* **Required work**:
Say whether each of these statements agrees with the text on policing below, answering yes or no and quoting the deciding words exactly: (a) Bernard C. Parks was the LAPD's first African-American Chief of Police; (b) Los Angeles has more than 450 violent street gangs; (c) the LAPD says that fewer than half of its officers come from minority groups.

* **Text**:
--- START ---

June 12, 2014
Policing in a Multicultural Society
Racial profiling, racism, gender bias, and discrimination against homosexuals have been going on for hundreds to thousands of years ago. Racial profiling, for example involves recognizing individuals as suspects based merely upon race, has existed in society since groups of different backgrounds began interacting. The relatively short history of the United States is filled with accounts of racial profiling, not the least of which involves the Anglo settlers confronting Native Americans prior to and following the Revolutionary War (McNamara, R. H., & Burns, R. G. 2009). It has only recently been the topic of much discussion from a research and policy standpoint, particularly in light of accounts of African American motorists being targeted by police in large cities such as Los Angeles, California. The history between the African American population and the police in Los Angeles has been anything but nice; The Los Angeles Police Department (LAPD) has a long history of being accused of violence and mistreatment of minorities. This behavior is difficult to measure in a city that has been ridden with crime and is home to over 450 violent street gangs.
Over the years the city has tried to initiate “Community Policing” tactics to improve crime control and reduce the communities hatred towards the police. The department has a rich history of hiring minority officers, which seems to have had no affect on their relationship with the black community. In 1916, Policewoman Georgia Ann Robinson became the first African-American female officer. In 1992 Willie L. Williams became the first African-American Chief of Police followed by Bernard C. Parks as the second African-American Chief of Police in 1997. In April 2000, Ann Young became the first African-American female Captain, and in 2010, Regina Scott was appointed as the first African-American female Commander in the history of our Department (LAPDonline.org). According to the LAPD, approximately 60 percent of officers are from minority groups and an article published in 2009, claims that the majority of Los Angeles residents were happy with the changes in the police department. Today, I would say that the tension between the LAPD and the residents has subsided slightly. This may be due to stricter policy enforcement and more cultural diversity training. Los Angeles will always be a tough place to work as a police officer.

--- END ---

* **Supplied information**:
--- START ---

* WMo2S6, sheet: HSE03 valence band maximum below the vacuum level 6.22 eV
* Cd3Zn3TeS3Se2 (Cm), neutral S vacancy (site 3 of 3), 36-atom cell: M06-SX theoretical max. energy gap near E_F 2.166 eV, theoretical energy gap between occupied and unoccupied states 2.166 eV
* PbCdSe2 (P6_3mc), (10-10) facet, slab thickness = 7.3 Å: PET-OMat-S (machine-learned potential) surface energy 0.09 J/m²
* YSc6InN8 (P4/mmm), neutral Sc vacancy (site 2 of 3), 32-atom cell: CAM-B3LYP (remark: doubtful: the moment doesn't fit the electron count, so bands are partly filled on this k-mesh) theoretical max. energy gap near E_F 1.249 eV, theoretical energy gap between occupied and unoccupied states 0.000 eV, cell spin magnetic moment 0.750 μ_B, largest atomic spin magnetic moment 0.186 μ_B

--- END ---

* **Your response**:
(a) No. The text names "Bernard C. Parks as the second African-American Chief of Police in 1997."
(b) Yes. The text says that the city "is home to over 450 violent street gangs."
(c) No. The text says, "According to the LAPD, approximately 60 percent of officers are from minority groups."